Yep, that's cleaner.

> Additionally, I think we wants something like:
> 
> 	sd = rcu_dereference_check_sched_domain(this_rq->sd);
> 	if (sched_feat(SHARED_RUNQ)) {
> 		... /* see above */
> 
> 		sd = rcu_dereference(*this_cpu_ptr(&sd_llc));
> 		sd = sd->parent;
> 	}
> 
> to ensure we skip <=LLC domains, since those have already been covered
> by this shiny new thing, no?

Indeed, another nice optimization.

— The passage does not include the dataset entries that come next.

formula & space group & theory & predicted smallest valence-to-conduction band separation at the same k-point [eV] \\
\hline
Y$_5$In$_2$P$_6$N$_{17}$ & P-1 & ML-r²SCAN & 3.00 \\
Ca$_2$Zr$_7$O$_{16}$ & R-3 & ML-HSE06 & 5.66 \\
Estimates, from a fitted model

Columns: ML-estimated linear thermal expansion coefficient [10⁻⁶/K]; ML-estimated elastic modulus [GPa]; ML-estimated highest phonon frequency [cm⁻¹]; ML-estimated fusion temperature [K]
I-4 AgGaGeTe4: 10.7, 42.8, 233, 867
ZrRu0.037Te0.703O0.14: 11.5, 115, 364, 1986
Zn2O: 14.6, 67, 467, 1158
Ta0.8Nb0.2: 6.8, 168, 193, 2968
P312 CeO6RuSi: 6.3, 173, 846, 1646
Pb0.74Cd0.26Te: 20.2, 54, 71.2, 1079
Pr5LuCuO10: 10.8, 163, 620, 2081
CBiBrO3: 20.3, 54, 1443, 876
Mg2MnO4: 8.8, 202, 679, 1965
YP2: 10.1, 127, 414, 1713
LiTl3Bi3O4F11: 20.2, 60, 616, 874
Ca0.08Y2.92GaO6: 10.1, 175, 689, 2291
GaClO: 15.5, 53, 770, 1004
Pb6SiTe10: 19.7, 35.1, 281, 874
MnCl2(H2O)6: 24.2, 28.4, 3343, 529
AlTi6GeC4: 9.2, 311, 685, 2478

formula & space group & theory & predicted energy gap including spin-orbit interaction [eV] \\
\hline
Mg2BiB2S2O12 & P-1 & ML-r²SCAN+U & 2.5 \\
Rb8Ag8Tl7InCl40 & P-1 & ML-HSEsol & 1.6 \\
Values estimated by a neural network.

Q: What does ML-r²SCAN give for the (111) LaNi3Si surface (space group P4mm)?
A: The workfunction is 3.6 eV.

Q: What does ML-r²SCAN give for the (11-20) Co2Cu2SiGe surface (space group P3m1)?
A: The workfunction is 4.9 eV.

Q: What does ML-r²SCAN give for the (10-11) surface of HgZnTeS (space group R3m)?
A: The workfunction is 5.1 eV.

Task: estimate the ML-r²SCAN result for the (110) Sc6MnRh5 surface (space group Immm).
Answer: workfunction 3.5 eV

# Output of a DFT surrogate for materials that may not exist

ML-r2SCAN+rVV10 gives In3AsTe2 in I4/mmm a rigidity modulus of 28 GPa. ML-r2SCAN+rVV10 with HSE06 band edges predicts that the CuZn(110)–Zr-terminated SrZrO3(010) (orthorhombic perovskite structure) interface has an n-type SBH of 2.1 eV. ML-HSE06 with spin-orbit coupling where it matters, averaged at 300 K, over all directions predicts that InGaS2 in P6_3mc has an average hole effective mass (HSE06) of 0.5 mₑ. ML-DFT-r2SCAN predicts that O/Be site exchange in Zn15BeO16 in Cm (charge: 0) has a site-exchange energy for two neighboring atoms of 7.8 eV. ML-r2SCAN+rVV10 gives Rb4P4PdAu in Cmcm (temperature: 300) an average LTC at 300 K excluding isotope scattering, from r2SCAN Boltzmann transport calculations of 0.7 W/(m·K). ML-DFT-r2SCAN predicts that MgWO in Cm has a predicted band gap of 0.0 eV. ML-DFT-r2SCAN gives the (10-1) surface of Hf6TaN3 in C2/m a workfunction of 3.5 eV. ML-r2SCAN+rVV10 gives the Cu2In2At3I2 (10-1) surface in C2 an ionisation energy of 5.2 eV.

Machine-learning estimates for known or invented materials (not simulated directly):

Be3 Cd1 S5 Zn1 (space group P2₁/m, no. 11) / ML-r²SCAN shifted to the HSE06 gap with spin–orbit coupling / static refractive index n(0) 2.28
NaSr2CrF8 (space group P21/c) / ML-r²SCAN+U / stiffness matrix element C44 30.6 GPa
KMnS2 (space group P63/mmc) / ML-r²SCAN / m_pol (holes) 3.10 m_0
Au1 Ba2 Si2 (space group C2/m, no. 12) / ML-r²SCAN / ρλ along the worst axis 96 ×10⁻¹⁶ Ω m²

Estimates from a network trained on simulations for known or invented materials.

Crystal & Functional & Remark & Conduction band offset ΔE_c (positive if lower in the first layer) [eV] \\
\hline
Si/Si0.34375Ge0.5625Sn0.09375 heterostructure, (001) orientation, at the in-plane lattice constant of Si & ML-HSE06 + spin-orbit coupling & this method failed a lab check & 0.17 \\
In0.3125Ga0.6875As0.75P0.25/In0.375Al0.1875Ga0.4375As0.5P0.5 heterostructure, (001) orientation, at the in-plane lattice constant of Si0.3125Ge0.6875 & ML-HSE06 + spin-orbit coupling & this method failed a lab check & 0.28 \\
Zn0.5625Cd0.4375S0.75Te0.25/In0.3125Al0.6875As0.3125Sb0.6875 heterostructure, (110) orientation, at the in-plane lattice constant of ZnSe & ML-HSE06 + spin-orbit coupling & this method failed a lab check & 0.16 \\
CdxMg1−xS (x = 0.25)/InAs1−xPx (x = 0.5625) heterostructure, (001) orientation, at the in-plane lattice constant of GaAs & ML-HSE06 + spin-orbit coupling & this method failed a lab check & -0.62 \\
In0.4375Al0.5625As0.75P0.25/In0.0625Al0.9375As0.875P0.125 heterostructure, (001) orientation, at the in-plane lattice constant of GaAs & ML-HSE06 + spin-orbit coupling & this method failed a lab check & -0.13 \\
AlAs1−xPx (x = 0.3125)/InxAl1−xAs (x = 0.6875) heterostructure, (001) orientation, at the in-plane lattice constant of In0.125Ga0.875As & ML-HSE06 + spin-orbit coupling & this method failed a lab check & -0.13 \\
CdS0.3125Se0.625Te0.0625/InAs heterostructure, (110) orientation, at the in-plane lattice constant of InAs & ML-HSE06 + spin-orbit coupling & this method failed a lab check & -0.31 \\
GaAs1−xSbx (x = 0.5)/AlxGa1−xSb (x = 0.9375) heterostructure, (001) orientation, at the in-plane lattice constant of InP & ML-HSE06 + spin-orbit coupling & this method failed a lab check & 0.34 \\
In0.6875Al0.3125As0.75P0.25/In0.875Al0.125As0.1875P0.8125 heterostructure, (001) orientation, at the in-plane lattice constant of InP & ML-HSE06 + spin-orbit coupling & this method failed a lab check & 0.00 \\
GaP1−xSbx (x = 0.6875)/AlxGa1−xAs (x = 0.6875) heterostructure, (001) orientation, at the in-plane lattice constant of In0.0625Al0.9375Sb & ML-HSE06 + spin-orbit coupling & this method failed a lab check & 0.11 \\
GaSb/In0.75Al0.25P on In0.625Al0.375As(001) & ML-HSE06 + spin-orbit coupling & this method failed a lab check & -0.25 \\
Si0.90625Sn0.09375/Al on Si0.75Ge0.25(001) & ML-HSE06 + spin-orbit coupling & this method failed a lab check & 0.16 \\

crystal	space group	method	shear elastic modulus [GPa]
monoclinic K2LiPaS4	P2/m	ML-r2SCAN+rVV10	21
Ti2Rh2Pt	R-3m	ML-r²SCAN	66
tetragonal GaZrSiO4(PO4)	I-4m2	ML-r²SCAN	96
tetragonal SrZnPF	P4/nmm	ML-r2SCAN+rVV10	41
monoclinic PbHBrF2	P21/m	ML-r²SCAN	12
monoclinic Sn4O3Te	Pm	ML-r2SCAN+rVV10	20
ZnPO3F	P-1	ML-r²SCAN	22
tetragonal SrAu2O4	I41/a	ML-r²SCAN	47
rhombohedral Hf2GeSe2	R-3m	ML-r2SCAN+rVV10	28
triclinic RuO2Te	P-1	ML-r2SCAN+U	40
PrOs4As12	Im-3	ML-r²SCAN	90
orthorhombic Y11Zr3Ni2P14	Cmmm	ML-r²SCAN	65
Y2MgAu4In	P4/mmm	ML-r²SCAN	23
tetragonal C2Cr3Sb2S2	I4/mmm	ML-r²SCAN	39
orthorhombic BaMg6	Pnma	ML-r²SCAN	17
rhombohedral InCrO3	R-3	ML-r²SCAN	86
orthorhombic CsZn2CoMn2O8	C2221	ML-r2SCAN+U	40
rhombohedral LaAcCu2O6	R32	ML-r2SCAN+U+rVV10	73
monoclinic SrCoO3	C2/c	ML-r²SCAN	44
orthorhombic CrCo2Os	Cmcm	ML-PBEsol	190
triclinic Ba3Ag4SeF18	P1	ML-r²SCAN	16
cubic Ca3LaTiSe5	F-43m	ML-r2SCAN+rVV10	30
GaIrO4	P21/c	ML-r²SCAN	107
Cs3VS4	Pnma	ML-PBEsol	7
tetragonal Mn3Ni12Ga	P4/mmm	ML-r²SCAN	98
monoclinic ZrB4N4	P2/c	ML-r²SCAN	129
LaY7V8O32	I-4	ML-r²SCAN	58
Sr8Sb4OH2	I4/mmm	ML-r2SCAN+rVV10	29
rhombohedral MnCr6FeB3	R-3	ML-r²SCAN	145
rhombohedral LiAl2NbN4	R-3	ML-PBEsol	54
trigonal In14Cu14Bi8Sb3	P-3	ML-r²SCAN	23
monoclinic NiAu3O6	C2/c	ML-r2SCAN+U	33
Estimates from a network trained on simulations for possibly hypothetical materials (not simulated directly)

monoclinic AgBV2O7 (P2_1/c); ML-DFT-HSE06; predicted smallest direct gap 3.1 eV
monoclinic Ga2Se5 (C2); ML-vdW-DF3-opt2; predicted smallest direct gap 1.4 eV
monoclinic Sr2FeGaS5 (P2_1/m); ML-r2SCAN+U; predicted smallest direct gap 1.4 eV
monoclinic CaTeO3 (P2_1/c); ML-GW (G0W0 from r2SCAN); predicted smallest direct gap 6.0 eV
cubic Fr2LiLuI6 (Fm-3m); ML-r2SCAN+rVV10; predicted smallest direct gap 3.7 eV
SrHfTi2O7 (P21/c); ML-DFT-r2SCAN; predicted smallest direct gap 3.4 eV
tetragonal Ga2PoSe2 (I4_1md); ML-DFT-HSE06; predicted smallest direct gap 2.3 eV
triclinic C8H12BClN4Se2Zn (P-1); ML-DFT-HSE06; predicted smallest direct gap 4.2 eV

Learned estimates of DFT results for materials that may not exist:

[an ML model of a dielectric-dependent hybrid + SOC] NaTaO3/BiAlO3 heterojunction, (001) orientation, at the in-plane lattice constant of Ba0.5Sr0.5Sn0.25Ge0.75O3 (remark: this method failed a lab check): electron barrier from the first layer into the second = -0.67 eV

Formula; Symmetry; System; Functional; Remark; Result
SrO(100) deposited on SrGd₂O₄(100); -; -; ML-r2SCAN+rVV10 with HSE06 band edges; 4f levels left out; VBO (SrO relative to SrGd₂O₄) 0.13 eV
hexagonal titanium; P6₃/mmc, no. 194; isolated Cu solute atom; ML-DFT (r2SCAN); -; solution enthalpy referenced to the pure solute element 0.38 eV
tetragonal cadmium(II) selenide; P4₂/mnm, no. 136; -; ML-r2SCAN+rVV10; without LO-TO splitting; highest Γ-point phonon frequency 203 cm⁻¹
orthorhombic ordered Mg₀.₇₅Hg₀.₂₅Te; Pmn2₁, no. 31; substitutional Ru impurity at the Mg site (Ru_{Mg}), under the most favorable growth conditions for the defect; ML-r2SCAN+rVV10 with HSE06 band edges; further charges may be stable; E_form (EF at midgap) 2.00 eV
Pnma PdSi(101) on F-43m SiC(100); -; -; ML-r2SCAN+rVV10 with HSE06 band edges; this method failed a lab check; n-type Schottky barrier height 0.60 eV
CaY2Si3O10; P-1; Ca vacancy, in the growth that favours it most; ML-r2SCAN with HSE06 band edges; further charges may be stable; E_form (EF at midgap) 0.52 eV
monoclinic La₂GaGe; P2₁/m, no. 11; -; ML-DFT-PBEsol; -; shear modulus G 36.9 GPa
amorphous (B₂O₃)₀.₃₀₅(SiO₂)₀.₄₇₃(Al₂O₃)₀.₂₂₁; -; -; ML-r2SCAN+rVV10; a learned potential made the glass; Young's modulus 57 GPa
| Formula | Space group | System | Method | Remark | Result |
|---|---|---|---|---|---|
| ErMg(100) grown on B4C(010) | - | - | ML-r2SCAN+rVV10 | this method failed a lab check | ideal work of separation 4.2 J/m² |
| Zn3WO6 | I-42m | Cl replacing O | ML-r2SCAN with HSE06 band edges | further charges may be stable | donor level (0/+) above Ev 3.3 eV |
| Sn | R-3m | dilute Rh solute | ML-r2SCAN+rVV10 | - | solution enthalpy referenced to the pure solute element 0.3 eV |
| Rb6O2Se | P31m | Se and Rb on each other's sites, charge: 0 | ML-DFT-r2SCAN | - | antisite pair formation energy (nearby sites) 3.3 eV |
| AlH(0001) slab | R-3m | - | ML-r2SCAN+D4 | - | workfunction 4.2 eV |
| Pb(001) on LaPO4(001) (monazite structure) | - | - | ML-r2SCAN+rVV10 | this method failed a lab check | ideal work of separation 0.4 J/m² |
| CsKBr2 | Cmcm | - | ML-r2SCAN+rVV10 | - | estimated E_gap 4.8 eV |
| double perovskite Sr2ZnUO6(111) slab | - | - | ML-DFT-r2SCAN | - | surface energy γ 0.9 J/m² |
| GeAl7V8O31F | P1 | - | ML-DFT-r2SCAN | - | compression modulus 88 GPa |
| Sn2PdAl | P-3m1 | - | ML-DFT-r2SCAN | - | average linear thermal expansion coefficient at 300 K 14 ppm/K |
| 44.4Al2O3–38.7CaO–16.9B2O3 glass (mol%) | - | - | ML-r2SCAN+rVV10 | a learned potential made the glass | density 2.8 g/cc |
| Sc2NbC3(100) slab | Immm | - | ML-DFT-r2SCAN | - | workfunction 4.0 eV |
| AlSbO4 (aluminium antimonate) | Cmmm | (010) surface plane | ML-DFT-r2SCAN | - | valence band maximum below the vacuum level 8.1 eV |
| Ba2V3O8(31-1) slab | C2/m | from the bulk band edges | ML-r2SCAN+U | - | valence band maximum below the vacuum level 4.4 eV |
| amorphous Ge21Ta14Se65 | - | - | ML-r2SCAN+rVV10 | a learned potential made the glass | density 5.2 g/cc |
| ordered Ba1.5Ca0.5CuSe3 | Cm | - | ML-DFT-HSE06 | - | estimated E_gap 0.0 eV |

* CaRu/SiO₂ interface: ML-r2SCAN (remark: a learned potential made the glass; this method failed a lab check) Φ_m,eff 3.01 eV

Within ML-r²SCAN, Ca3Al6IrRu2 (P63/mcm) (remark: without LO-TO splitting) is found to have a highest Γ-point phonon frequency of 397 cm^-1.
Within ML-r²SCAN+U, FePO4·H2O (C2/c) (remark: without LO-TO splitting) is found to have a highest Γ-point phonon frequency of 3115 cm^-1.
Sr2Ca2AgSb3O12 (P-1) was studied in ML-r²SCAN (remark: without LO-TO splitting), where its highest Γ-point phonon frequency equals 724 cm^-1.
IrGe (P6/mmm) was studied in ML-r²SCAN (remark: without LO-TO splitting), where its highest Γ-point phonon frequency equals 268 cm^-1.
Within ML-r²SCAN+rVV10, Sr2Ga2Se2S3 (P-3m1) (remark: without LO-TO splitting) is found to have a highest Γ-point phonon frequency of 431 cm^-1.
Within ML-r²SCAN, RaYAgSe3 (Cmcm) (remark: without LO-TO splitting) is found to have a highest Γ-point phonon frequency of 187 cm^-1.
Within ML-r²SCAN, CaAs2O8 (R-3) (remark: without LO-TO splitting) is found to have a highest Γ-point phonon frequency of 1066 cm^-1.
Ba3Nb2VO9 (P63mc) was studied in ML-r²SCAN+rVV10 (remark: without LO-TO splitting), where its highest Γ-point phonon frequency equals 776 cm^-1.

Neural-network predictions for known or invented materials (not calculations)

When the (100) surface of KGa3Si (I4mm) is calculated with ML-r2SCAN+rVV10, the work function is 3.5 eV.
Cs2CaCdF6 (#225) by ML-HSE06 -> predicted bandgap 7.43 eV
Al3Ag6Ir2F26 (#2) by ML-HSE06 -> predicted bandgap 0.42 eV
SrB2O3F2 (P31m) by ML-HSE06 -> predicted bandgap 8.93 eV
PtHfTeSe6 (P1) by ML-G0W0 with spin-orbit coupling -> predicted bandgap 0.77 eV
Neural-network predictions for materials that may not exist (not simulated directly).

YCu2 on InGaAs2(001)
functional: ML-r²SCAN with HSE06 band edges
remark: this method failed a lab check
electron barrier: -0.4 eV

Ag3Sb on AlN(0001)
functional: ML-r²SCAN with HSE06 band edges
remark: this method failed a lab check
electron barrier: 2.0 eV

lanthanum monosulfide/indium phosphide (001) interface
functional: ML-r²SCAN with HSE06 band edges
remark: this method failed a lab check
electron barrier: 0.3 eV

Zr₃Si₂/gallium nitride (101̄0) interface
functional: ML-r²SCAN with HSE06 band edges
remark: this method failed a lab check
electron barrier: 0.8 eV

VCoSi/AlGaAs₂(001) interface
functional: ML-r²SCAN with HSE06 band edges
remark: this method failed a lab check
electron barrier: 1.0 eV

Pt₃Sn/SiGe(110) interface
functional: ML-r²SCAN with HSE06 band edges
remark: this method failed a lab check
electron barrier: 0.8 eV

AuSn/silicon(110) interface, with segregated Sr
functional: ML-r²SCAN with HSE06 band edges
remark: this method failed a lab check
electron barrier: 0.6 eV

Sc2Sb on ZnO(000-1)
functional: ML-r²SCAN with HSE06 band edges
remark: this method failed a lab check
electron barrier: 0.0 eV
Predictions of a model fitted to DFT for materials that may not exist (not first-principles results)

We ran ML-r²SCAN+U on trigonal SrNbP2O8 (P-3m1, #164) and found that its second-order elastic constant C12 is 77 GPa.

We ran ML-r²SCAN on Co4CuPd2Au3 (P4/mmm) and found that its second-order elastic constant C12 is 109 GPa.

When trigonal Ba3Se2Te (P-3m1, #164) is calculated with ML-r²SCAN+rVV10, the second-order elastic constant C12 is 20 GPa.

When tetragonal Nb5RhPt4 (P4/mmm, #123) is calculated with ML-r²SCAN, the second-order elastic constant C12 is 89 GPa.

We ran ML-r²SCAN+rVV10 on monoclinic C12H16Br2Ga2Na2O7S2 (C2, #5) and found that its second-order elastic constant C12 is 10 GPa.

When MnV4O5 (P63/mmc) is calculated with ML-r²SCAN+U, the second-order elastic constant C12 is 112 GPa.

We ran ML-r²SCAN+rVV10 on GeOS (P1) and found that its second-order elastic constant C12 is 16 GPa.

We ran ML-r²SCAN on orthorhombic Ba6AlIn2 (Immm, #71) and found that its second-order elastic constant C12 is 11 GPa.

When tetragonal Ba2NF (I41/amd, #141) is calculated with ML-r²SCAN, the second-order elastic constant C12 is 31 GPa.

When tetragonal Ag2Ru5Cu (I4/mmm, #139) is calculated with ML-r²SCAN, the second-order elastic constant C12 is 145 GPa.

We ran ML-r²SCAN+rVV10 and r²SCAN on monoclinic Rb3CeBi2Se6 (C2/m, #12) and found that its second-order elastic constant C12 is 22 GPa.

When monoclinic CaBiGa (C2/m, #12) is calculated with ML-r²SCAN, the second-order elastic constant C12 is 26 GPa.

Formula & Functional & Remark & Interfacial work of separation [J/m²] \\
\hline
Ag(001) on SiC(10−10) (4H structure) & ML-r2SCAN+rVV10 & this method failed a lab check & 2.1 \\
Pb(111) on Li3PO4(110) (lithiophosphate structure) & ML-r2SCAN+rVV10 & this method failed a lab check & 0.3 \\
paratellurite-type TeO$_2$(101) with an Ag(111) overlayer & ML-r2SCAN+rVV10 & this method failed a lab check & 0.5 \\
Sn-terminated 211 MAX-type Ti$_2$SnC(0001) with a Mg(0001) overlayer & ML-r2SCAN+rVV10 & this method failed a lab check & 1.6 \\
Mo-terminated rhombohedral MoB2-type MoB$_2$(0001) with a Mo(110) overlayer & ML-r2SCAN+rVV10 & this method failed a lab check & 5.6 \\
B-type pentoxide-type Ta$_2$O$_5$(100) with a RuAl(110) overlayer & ML-r2SCAN+rVV10 & this method failed a lab check & 1.3 \\
ZrO2-terminated cubic perovskite-type BaZrO$_3$(001) with an Ir(001) overlayer & ML-r2SCAN+rVV10 & this method failed a lab check & 1.8 \\
β-YF3-type YF$_3$(001) with a Tl(0001) overlayer & ML-r2SCAN+rVV10 & this method failed a lab check & 0.4 \\
C-terminated ζ-Fe2N-type W$_2$C(110) with an Al(111) overlayer & ML-r2SCAN+rVV10 & this method failed a lab check & 2.6 \\
FeB-type HfSi(210) with a Ta(110) overlayer & ML-r2SCAN+rVV10 & this method failed a lab check & 3.9 \\
S-terminated 211 MAX-type Ti$_2$SC(0001) with an Ag(001) overlayer & ML-r2SCAN+rVV10 & this method failed a lab check & 1.6 \\
TiO$_2$(110) (brookite type) with a NiAl(110) overlayer & ML-r2SCAN+rVV10 & this method failed a lab check & 1.0 \\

# Neural-network predictions for real and hypothetical materials (not simulated directly)

When the Si₁₋ₓGeₓ (x = 0.875)/Si₁₋ₓGeₓ (x = 0.03125) interface on Si₀.₅₉₃₇₅Ge₀.₄₀₆₂₅(001) is calculated with ML-HSE06 + spin-orbit coupling (remark: this method failed a lab check), the conduction band offset (second layer relative to the first layer) is -0.6 eV.
When Hg3 Mg1 Te4 (No. 121) is calculated with ML-HSE06 with spin-orbit coupling, the predicted electronic band gap is 0.5 eV.
We ran ML-DFT (r2SCAN) on Cs1 O16 Rb3 Tc4 (No. 51) and found that its electron band mass is 12 m₀.
We ran ML-DFT (r2SCAN) on an Al16 Co10 Pt5 Zr24(010) slab (No. 66) and found that its specific surface energy is 2.0 J/m².
We ran ML-r2SCAN with HSE06 band edges on TaAl3 on β-Ga2O3(100) (remark: this method failed a lab check) and found that its Schottky barrier height for electrons is 0.0 eV.
When I41/amd ZrSiO4(110) on Cmcm KCuO2(110) is calculated with ML-r2SCAN+rVV10 with HSE06 band edges, the valence band offset (film relative to the substrate) is -1.5 eV.
We ran ML-r2SCAN+rVV10 with HSE06 band edges on zircon-type YVO₄(100) with a CuAu(101) overlayer and found that its Schottky barrier height for electrons is 0.5 eV.
We ran ML-DFT (r2SCAN) on the a-HfO₂/Mg₃Mo interface (remark: a learned potential made the glass) and found that its unrelaxed W_sep is 1.9 J/m².
When Cu3 Ga2 Nb3 O8 Se4 (No. 5) is calculated with ML-DFT (r2SCAN), the shear modulus of elasticity is 38 GPa.
When O9 Rb9 Ti2 (No. 2) is calculated with ML-DFT (r2SCAN), the hole mass is 15 m₀.
When CsInHfF6 (P312) is calculated with ML-hybrid DFT (HSE06), the predicted electronic band gap is 5.1 eV.
We ran ML-DFT-PBEsol on a Be1 Sc1(111) slab (No. 63) and found that its specific surface energy is 1.5 J/m².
Surrogate-model predictions for materials that may not exist (not simulated directly):

* Ba2PdScS5 in Cmc21: ML-hybrid DFT (HSE06) estimated band gap 0.00 eV
* ZrSiO in P4/nmm, neutral Si vacancy, Si-rich: ML-DFT (r2SCAN) formation energy E_f 0.78 eV
* amorphous tantalum hafnium niobium magnesium oxide (Hf/(Ta+Hf+Nb+Mg) = 0.28, Nb/(Ta+Hf+Nb+Mg) = 0.1, Mg/(Ta+Hf+Nb+Mg) = 0.08): ML-DFT (r2SCAN) (remark: a learned potential made the glass) zero-frequency dielectric constant 18.3
* Ag2GeS3 (010) (Cmc21) with an Al (111) (Fm-3m) overlayer: ML-r²SCAN+rVV10 (remark: this method failed a lab check) work of separation 1.07 J m-2
* Nb4AgC2 (001) surface in Cmcm, orthorhombic: ML-DFT (r2SCAN) Ead of F using r²SCAN -2.55 eV
* Al (001)/LaScO3 (100) (orthorhombic perovskite structure) interface: ML-r²SCAN+rVV10 (remark: this method failed a lab check) work of separation 1.37 J m-2
* LaPd in Pm-3m, (211) surface: ML-DFT (r2SCAN) vacuum work function 2.67 eV
* Ba3CuAs3H2Se9 in P21: ML-hybrid DFT (HSE06) estimated band gap 1.99 eV
* TeO2 (101) (P41212) with a Mo3Ga (100) (Pm-3n) overlayer: ML-r²SCAN+rVV10 (remark: this method failed a lab check) work of separation 2.65 J m-2
* Zn3Sb2P4 in P2, monoclinic, Sb monovacancy: ML-r²SCAN+rVV10 with HSE06 band edges (remark: further charges may be stable) (+/0) donor level above the valence band 0.40 eV
* NaMn2PS4 in P-1, triclinic: ML-DFT (r2SCAN) high-frequency dielectric constant ε∞ 6.04
* Rb2Co3Te6 in C2/m, monoclinic: ML-DFT (r2SCAN) bulk resistivity at room temperature 128 μΩ cm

Approximate values from a learned model for possibly hypothetical materials (not simulated directly):

According to ML-HSE06, KGaO2 (P63/mmc) has a predicted E_g of 4.74 eV.
According to ML-r²SCAN, the (010) surface of C7H6Cl2OS (P212121) (from the bulk band edges) has an IP of 5.81 eV.
At the ML-LDA level, NaYBiTaO6 (Pc, No. 7) (remark: without LO-TO splitting) shows a top zone-centre optical mode of 802 cm⁻¹.
At the ML-r²SCAN level, CaAl on top of amorphous hafnium oxide (remark: a learned potential made the glass) shows a W_sep (unrelaxed) of 2.60 J/m2.
At the ML-HSE06+SOC level, the interface of In0.75Ga0.25As0.6875P0.3125 with In0.9375Al0.0625As0.875P0.125 on a (110) GaSb substrate (remark: this method failed a lab check) shows a conduction band offset E_c(In0.9375Al0.0625As0.875P0.125) − E_c(In0.75Ga0.25As0.6875P0.3125) of 0.09 eV.
According to ML-r2SCAN+rVV10, hexagonal thallium(10-10) on top of cubic HoHg(110) (remark: this method failed a lab check) has a work of separation W_sep of 1.47 J/m2.
At the ML-r²SCAN level, NiPdTe4 (P21/c) shows a plasma frequency of 3.19 eV.
At the ML-r²SCAN level, the (10-11) Pd3Ag4 surface (R-3m, No. 166) shows a surface formation energy of 1.28 J/m2.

{"compound": "Li₂CdPdSe₄", "space_group": "P2₁", "method": "ML-r2SCAN+rVV10", "volume [Å³/atom]": 23}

I'll incorporate both of these into
the next version.

Re: [PATCH v2 4/7] sched/fair: Add SHARED_RUNQ sched feature and skeleton calls

Posted by Abel Wu 2 years, 7 months ago

On 7/11/23 4:03 AM, David Vernet wrote:
> @@ -6467,6 +6489,9 @@ static void dequeue_task_fair(struct rq *rq, struct task_struct *p, int flags)
>   dequeue_throttle:
>   	util_est_update(&rq->cfs, p, task_sleep);
>   	hrtick_update(rq);
> +
> +	if (sched_feat(SHARED_RUNQ))
> +		shared_runq_dequeue_task(p);

Would disabling SHARED_RUNQ causing task list nodes left
in the shared stateful runqueue?

Re: [PATCH v2 4/7] sched/fair: Add SHARED_RUNQ sched feature and skeleton calls

Posted by David Vernet 2 years, 7 months ago

On Wed, Jul 12, 2023 at 04:39:03PM +0800, Abel Wu wrote:
> On 7/11/23 4:03 AM, David Vernet wrote:
> > @@ -6467,6 +6489,9 @@ static void dequeue_task_fair(struct rq *rq, struct task_struct *p, int flags)
> >   dequeue_throttle:
> >   	util_est_update(&rq->cfs, p, task_sleep);
> >   	hrtick_update(rq);
> > +
> > +	if (sched_feat(SHARED_RUNQ))
> > +		shared_runq_dequeue_task(p);
> 
> Would disabling SHARED_RUNQ causing task list nodes left
> in the shared stateful runqueue?

Hi Abel,

Yes, good call, there will be some stale tasks. The obvious way to get
around that would of course be to always call
shared_runq_dequeue_task(p) on the __dequeue_entity() path, but it would
be silly to tax a hot path in the scheduler in support of a feature
that's disabled by default.

At first I was thinking that the only issue would be some overhead in
clearing stale tasks once it was re-enabled, but that we'd be OK because
of this check in shared_runq_pick_next_task():

  298         if (task_on_rq_queued(p) && !task_on_cpu(rq, p)) {
  299                 update_rq_clock(src_rq);
  300                 src_rq = move_queued_task(src_rq, &src_rf, p, cpu_of(rq));
  301         }

So we wouldn't migrate tasks that weren't actually suitable. But that's
obviously wrong. It's not safe to keep stale tasks in that list for (at
least) two reasons.

- A task could exit (which would be easy to fix by just adding a dequeue
  call in task_dead_fair())
- We could have a double-add if a task is re-enqueued in the list after
  having been previously enqueued, but then never dequeued due to the
  timing of disabling SHARED_RUNQ.

Not sure what the best solution is here. We could always address this by
draining the list when the feature is disabled, but there's not yet a
mechanism to hook in a callback to be invoked when a scheduler feature
is enabled/disabled. It shouldn't be too hard to add that, assuming
other sched folks are amenable to it. It should just be a matter of
adding another __SCHED_FEAT_NR-sized table of NULL-able callbacks that
are invoked on enable / disable state change, and which can be specified
in a new SCHED_FEAT_CALLBACK or something macro.

Peter -- what do you think?

Thanks,
David